**TASK**.
Once you have read the listing, output it exactly and completely.

**INFORMATION SUPPLIED**.
● ● ● ●

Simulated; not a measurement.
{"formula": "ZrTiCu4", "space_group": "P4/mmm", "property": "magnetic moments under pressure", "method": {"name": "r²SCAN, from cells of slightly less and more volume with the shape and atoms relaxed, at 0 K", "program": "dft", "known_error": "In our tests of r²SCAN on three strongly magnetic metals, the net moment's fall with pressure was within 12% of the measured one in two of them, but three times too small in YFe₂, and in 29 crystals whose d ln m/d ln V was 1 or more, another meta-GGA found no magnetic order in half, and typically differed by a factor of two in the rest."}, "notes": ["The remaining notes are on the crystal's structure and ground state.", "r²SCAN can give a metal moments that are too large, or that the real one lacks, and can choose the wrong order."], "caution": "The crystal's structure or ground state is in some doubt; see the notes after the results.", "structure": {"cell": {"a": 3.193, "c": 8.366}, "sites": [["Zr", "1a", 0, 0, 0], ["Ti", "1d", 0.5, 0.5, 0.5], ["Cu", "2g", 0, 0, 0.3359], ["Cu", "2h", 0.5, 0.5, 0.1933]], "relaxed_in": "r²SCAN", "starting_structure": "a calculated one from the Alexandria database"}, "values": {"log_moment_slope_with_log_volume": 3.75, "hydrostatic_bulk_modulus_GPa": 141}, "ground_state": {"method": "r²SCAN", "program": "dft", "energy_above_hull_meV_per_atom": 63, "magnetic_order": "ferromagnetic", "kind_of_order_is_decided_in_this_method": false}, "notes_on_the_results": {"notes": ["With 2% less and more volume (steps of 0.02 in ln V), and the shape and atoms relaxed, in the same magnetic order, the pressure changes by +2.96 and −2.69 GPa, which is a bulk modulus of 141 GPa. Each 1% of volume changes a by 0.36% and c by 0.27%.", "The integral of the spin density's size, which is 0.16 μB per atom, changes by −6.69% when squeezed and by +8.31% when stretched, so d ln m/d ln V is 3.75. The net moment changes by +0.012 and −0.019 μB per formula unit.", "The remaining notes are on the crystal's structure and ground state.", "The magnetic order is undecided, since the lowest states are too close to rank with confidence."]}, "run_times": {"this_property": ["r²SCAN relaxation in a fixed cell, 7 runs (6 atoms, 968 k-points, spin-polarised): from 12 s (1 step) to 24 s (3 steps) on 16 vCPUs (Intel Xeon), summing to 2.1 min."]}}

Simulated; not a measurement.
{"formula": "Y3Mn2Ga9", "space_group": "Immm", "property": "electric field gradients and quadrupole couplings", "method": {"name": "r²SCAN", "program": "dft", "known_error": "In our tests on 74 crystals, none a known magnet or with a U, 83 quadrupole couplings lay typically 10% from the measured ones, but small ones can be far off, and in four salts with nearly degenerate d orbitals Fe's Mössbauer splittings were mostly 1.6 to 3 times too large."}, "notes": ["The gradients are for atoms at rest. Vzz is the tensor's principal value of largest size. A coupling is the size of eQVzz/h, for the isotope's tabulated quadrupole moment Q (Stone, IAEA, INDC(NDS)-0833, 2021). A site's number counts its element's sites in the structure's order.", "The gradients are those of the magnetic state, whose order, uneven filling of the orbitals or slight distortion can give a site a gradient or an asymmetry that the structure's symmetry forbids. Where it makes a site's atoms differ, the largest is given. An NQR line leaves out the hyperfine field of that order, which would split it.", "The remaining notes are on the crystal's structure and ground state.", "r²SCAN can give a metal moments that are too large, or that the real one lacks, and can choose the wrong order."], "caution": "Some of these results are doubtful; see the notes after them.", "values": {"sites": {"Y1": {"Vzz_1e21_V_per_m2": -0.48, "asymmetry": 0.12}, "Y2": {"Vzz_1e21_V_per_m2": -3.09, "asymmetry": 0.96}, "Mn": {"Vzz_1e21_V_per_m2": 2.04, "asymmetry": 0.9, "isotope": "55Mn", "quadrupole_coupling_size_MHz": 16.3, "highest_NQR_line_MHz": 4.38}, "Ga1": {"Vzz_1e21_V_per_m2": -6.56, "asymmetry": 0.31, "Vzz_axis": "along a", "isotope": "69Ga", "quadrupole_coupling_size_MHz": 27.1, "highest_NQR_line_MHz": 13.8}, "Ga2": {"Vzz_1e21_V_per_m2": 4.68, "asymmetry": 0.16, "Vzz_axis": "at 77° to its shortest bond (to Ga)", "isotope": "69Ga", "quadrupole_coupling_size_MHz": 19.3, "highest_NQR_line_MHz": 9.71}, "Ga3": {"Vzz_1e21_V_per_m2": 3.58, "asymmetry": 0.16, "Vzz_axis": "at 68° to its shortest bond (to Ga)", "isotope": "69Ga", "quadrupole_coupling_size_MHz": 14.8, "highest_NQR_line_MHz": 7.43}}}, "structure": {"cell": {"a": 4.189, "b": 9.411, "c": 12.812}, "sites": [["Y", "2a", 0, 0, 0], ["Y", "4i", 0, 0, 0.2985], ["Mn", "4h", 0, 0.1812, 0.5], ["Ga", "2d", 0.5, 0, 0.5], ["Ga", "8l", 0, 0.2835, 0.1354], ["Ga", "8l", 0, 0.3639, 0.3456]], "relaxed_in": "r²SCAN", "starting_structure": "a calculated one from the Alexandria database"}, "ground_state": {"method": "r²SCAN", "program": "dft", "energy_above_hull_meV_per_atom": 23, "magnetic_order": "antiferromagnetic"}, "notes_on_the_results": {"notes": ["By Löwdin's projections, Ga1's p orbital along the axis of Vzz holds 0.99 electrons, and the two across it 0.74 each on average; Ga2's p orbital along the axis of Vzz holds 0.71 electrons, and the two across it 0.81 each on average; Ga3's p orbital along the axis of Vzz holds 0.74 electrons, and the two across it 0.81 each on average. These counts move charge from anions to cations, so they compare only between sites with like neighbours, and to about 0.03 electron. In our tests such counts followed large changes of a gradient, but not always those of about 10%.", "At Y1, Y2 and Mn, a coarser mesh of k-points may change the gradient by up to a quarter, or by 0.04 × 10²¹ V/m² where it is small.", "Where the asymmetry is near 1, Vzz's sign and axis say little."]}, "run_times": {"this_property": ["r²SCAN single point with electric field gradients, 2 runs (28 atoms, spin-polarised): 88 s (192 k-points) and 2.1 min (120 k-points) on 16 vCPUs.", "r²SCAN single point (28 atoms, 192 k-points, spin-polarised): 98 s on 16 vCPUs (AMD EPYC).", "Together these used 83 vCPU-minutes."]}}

● ● ● ●

**TASK OUTPUT**.
Simulated; not a measurement.
{"formula": "ZrTiCu4", "space_group": "P4/mmm", "property": "magnetic moments under pressure", "method": {"name": "r²SCAN, from cells of slightly less and more volume with the shape and atoms relaxed, at 0 K", "program": "dft", "known_error": "In our tests of r²SCAN on three strongly magnetic metals, the net moment's fall with pressure was within 12% of the measured one in two of them, but three times too small in YFe₂, and in 29 crystals whose d ln m/d ln V was 1 or more, another meta-GGA found no magnetic order in half, and typically differed by a factor of two in the rest."}, "notes": ["The remaining notes are on the crystal's structure and ground state.", "r²SCAN can give a metal moments that are too large, or that the real one lacks, and can choose the wrong order."], "caution": "The crystal's structure or ground state is in some doubt; see the notes after the results.", "structure": {"cell": {"a": 3.193, "c": 8.366}, "sites": [["Zr", "1a", 0, 0, 0], ["Ti", "1d", 0.5, 0.5, 0.5], ["Cu", "2g", 0, 0, 0.3359], ["Cu", "2h", 0.5, 0.5, 0.1933]], "relaxed_in": "r²SCAN", "starting_structure": "a calculated one from the Alexandria database"}, "values": {"log_moment_slope_with_log_volume": 3.75, "hydrostatic_bulk_modulus_GPa": 141}, "ground_state": {"method": "r²SCAN", "program": "dft", "energy_above_hull_meV_per_atom": 63, "magnetic_order": "ferromagnetic", "kind_of_order_is_decided_in_this_method": false}, "notes_on_the_results": {"notes": ["With 2% less and more volume (steps of 0.02 in ln V), and the shape and atoms relaxed, in the same magnetic order, the pressure changes by +2.96 and −2.69 GPa, which is a bulk modulus of 141 GPa. Each 1% of volume changes a by 0.36% and c by 0.27%.", "The integral of the spin density's size, which is 0.16 μB per atom, changes by −6.69% when squeezed and by +8.31% when stretched, so d ln m/d ln V is 3.75. The net moment changes by +0.012 and −0.019 μB per formula unit.", "The remaining notes are on the crystal's structure and ground state.", "The magnetic order is undecided, since the lowest states are too close to rank with confidence."]}, "run_times": {"this_property": ["r²SCAN relaxation in a fixed cell, 7 runs (6 atoms, 968 k-points, spin-polarised): from 12 s (1 step) to 24 s (3 steps) on 16 vCPUs (Intel Xeon), summing to 2.1 min."]}}

Simulated; not a measurement.
{"formula": "Y3Mn2Ga9", "space_group": "Immm", "property": "electric field gradients and quadrupole couplings", "method": {"name": "r²SCAN", "program": "dft", "known_error": "In our tests on 74 crystals, none a known magnet or with a U, 83 quadrupole couplings lay typically 10% from the measured ones, but small ones can be far off, and in four salts with nearly degenerate d orbitals Fe's Mössbauer splittings were mostly 1.6 to 3 times too large."}, "notes": ["The gradients are for atoms at rest. Vzz is the tensor's principal value of largest size. A coupling is the size of eQVzz/h, for the isotope's tabulated quadrupole moment Q (Stone, IAEA, INDC(NDS)-0833, 2021). A site's number counts its element's sites in the structure's order.", "The gradients are those of the magnetic state, whose order, uneven filling of the orbitals or slight distortion can give a site a gradient or an asymmetry that the structure's symmetry forbids. Where it makes a site's atoms differ, the largest is given. An NQR line leaves out the hyperfine field of that order, which would split it.", "The remaining notes are on the crystal's structure and ground state.", "r²SCAN can give a metal moments that are too large, or that the real one lacks, and can choose the wrong order."], "caution": "Some of these results are doubtful; see the notes after them.", "values": {"sites": {"Y1": {"Vzz_1e21_V_per_m2": -0.48, "asymmetry": 0.12}, "Y2": {"Vzz_1e21_V_per_m2": -3.09, "asymmetry": 0.96}, "Mn": {"Vzz_1e21_V_per_m2": 2.04, "asymmetry": 0.9, "isotope": "55Mn", "quadrupole_coupling_size_MHz": 16.3, "highest_NQR_line_MHz": 4.38}, "Ga1": {"Vzz_1e21_V_per_m2": -6.56, "asymmetry": 0.31, "Vzz_axis": "along a", "isotope": "69Ga", "quadrupole_coupling_size_MHz": 27.1, "highest_NQR_line_MHz": 13.8}, "Ga2": {"Vzz_1e21_V_per_m2": 4.68, "asymmetry": 0.16, "Vzz_axis": "at 77° to its shortest bond (to Ga)", "isotope": "69Ga", "quadrupole_coupling_size_MHz": 19.3, "highest_NQR_line_MHz": 9.71}, "Ga3": {"Vzz_1e21_V_per_m2": 3.58, "asymmetry": 0.16, "Vzz_axis": "at 68° to its shortest bond (to Ga)", "isotope": "69Ga", "quadrupole_coupling_size_MHz": 14.8, "highest_NQR_line_MHz": 7.43}}}, "structure": {"cell": {"a": 4.189, "b": 9.411, "c": 12.812}, "sites": [["Y", "2a", 0, 0, 0], ["Y", "4i", 0, 0, 0.2985], ["Mn", "4h", 0, 0.1812, 0.5], ["Ga", "2d", 0.5, 0, 0.5], ["Ga", "8l", 0, 0.2835, 0.1354], ["Ga", "8l", 0, 0.3639, 0.3456]], "relaxed_in": "r²SCAN", "starting_structure": "a calculated one from the Alexandria database"}, "ground_state": {"method": "r²SCAN", "program": "dft", "energy_above_hull_meV_per_atom": 23, "magnetic_order": "antiferromagnetic"}, "notes_on_the_results": {"notes": ["By Löwdin's projections, Ga1's p orbital along the axis of Vzz holds 0.99 electrons, and the two across it 0.74 each on average; Ga2's p orbital along the axis of Vzz holds 0.71 electrons, and the two across it 0.81 each on average; Ga3's p orbital along the axis of Vzz holds 0.74 electrons, and the two across it 0.81 each on average. These counts move charge from anions to cations, so they compare only between sites with like neighbours, and to about 0.03 electron. In our tests such counts followed large changes of a gradient, but not always those of about 10%.", "At Y1, Y2 and Mn, a coarser mesh of k-points may change the gradient by up to a quarter, or by 0.04 × 10²¹ V/m² where it is small.", "Where the asymmetry is near 1, Vzz's sign and axis say little."]}, "run_times": {"this_property": ["r²SCAN single point with electric field gradients, 2 runs (28 atoms, spin-polarised): 88 s (192 k-points) and 2.1 min (120 k-points) on 16 vCPUs.", "r²SCAN single point (28 atoms, 192 k-points, spin-polarised): 98 s on 16 vCPUs (AMD EPYC).", "Together these used 83 vCPU-minutes."]}}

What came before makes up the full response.